Last week, Kim Yaris and Jan Burkins invited me to begin this conversation about text complexity and cognitive dissonance on their blog. Over the next few weeks, I’ll share more about this here and return to this space to link up the posts below as I go. Much of what I’ve been learning has emerged from my work with reluctant and struggling readers in classrooms. Curious to know what others are discovering as well.
- What distinguishes a reluctant reader from a struggling reader?
- From “they can’t” to “here’s why” to “let’s try”: formative assessment that serves readers well
- Scaffolding texts and reading experiences
- Could balance empower struggling readers and writers?
- Guiding reluctant and struggling readers with quality assessment and just right interventions
- It’s not about us: intervention is about working in service to readers, not pedagogy
- Reader’s workshop, choice, and the Common Core LEARNING Standards
- Building vs. activating background knowledge
- Five ways to help readers manage frustration
- Pose, pause, pair, pounce bounce: facilitating rich conversations about text
- Using grammar to get the gist: a guest post from literacy coach Catherine Leach
2 Comments
I think these are important questions and directives for fixing them. Reluctant readers can be struggling readers and struggling readers reluctant. They aren’t mutually exclusive.
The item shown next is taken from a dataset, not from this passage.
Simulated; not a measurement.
{"formula": "ScZrMn4", "space_group": "F-43m", "property": "magnetic moments under pressure", "method": {"name": "r²SCAN, from cells of slightly less and more volume with the shape and atoms relaxed, at 0 K", "program": "dft", "known_error": "In our tests of r²SCAN on three strongly magnetic metals, the net moment's fall with pressure was within 12% of the measured one in two of them, but three times too small in YFe₂, and in 29 crystals whose d ln m/d ln V was 1 or more, another meta-GGA found no magnetic order in half, and typically differed by a factor of two in the rest."}, "notes": ["r²SCAN can give V, Cr or Mn moments that are too large, or that the real metal lacks, and may then make it far too soft. In one test, on ten metals in which a third or more of the atoms were of those elements and had at least 1 μB, three bulk moduli were 24 to 43% below the measured ones, and the rest within 18%.", "The remaining notes are on the crystal's structure and ground state.", "r²SCAN can give a metal moments that are too large, or that the real one lacks, and can choose the wrong order.", "r²SCAN's large moments on Mn made several metals' volumes over 5% too large in our tests."], "caution": "The crystal's structure or ground state is in some doubt; see the notes after the results.", "values": {"log_moment_slope_with_log_volume": 1.3, "hydrostatic_bulk_modulus_GPa": 72.8}, "structure": {"cell": {"a": 7.333}, "sites": [["Sc", "4a", 0, 0, 0], ["Zr", "4c", 0.25, 0.25, 0.25], ["Mn", "16e", 0.6251, 0.6251, 0.6251]], "relaxed_in": "r²SCAN", "starting_structure": "a calculated one from the Alexandria database"}, "ground_state": {"method": "r²SCAN", "program": "dft", "energy_above_hull_meV_per_atom": 30, "magnetic_order": "antiferromagnetic"}, "notes_on_the_results": {"notes": ["With 2% less and more volume (steps of 0.02 in ln V), and the shape and atoms relaxed, in the same magnetic order, the pressure changes by +1.54 and −1.37 GPa, which is a bulk modulus of 72.8 GPa.", "The integral of the spin density's size, which is 2.43 μB per atom, changes by −2.60% when squeezed and by +2.62% when stretched, so d ln m/d ln V is 1.30.", "The remaining notes are on the crystal's structure and ground state.", "In its magnetic order, a distortion strains the crystal by up to 2.4%, which is averaged out in the structure that is given."]}, "run_times": {"this_property": ["r²SCAN relaxation in a fixed cell, 7 runs (6 atoms, 10×10×10 k-mesh, spin-polarised): from 24 s (2 steps) to 39 s (3 steps) on 16 vCPUs (AMD EPYC), summing to 3.7 min."]}}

I think anyone who believes they aren’t good at something or they can’t do it, there is an outgrowth of reluctance and an adamant refusal to try because of attached fears. I’m eager to see what your conversation develops into.
I agree Starr–they aren’t mutually exclusive. The fear you speak to is an important consideration, and I’m finding that managing frustration has much to do with helping readers recognize, tolerate, and manage it. It’s not always a bad thing, necessarily. Inasmuch as we needed to shift instructional approaches in order to help readers grow, we needed to begin shifting mindset too.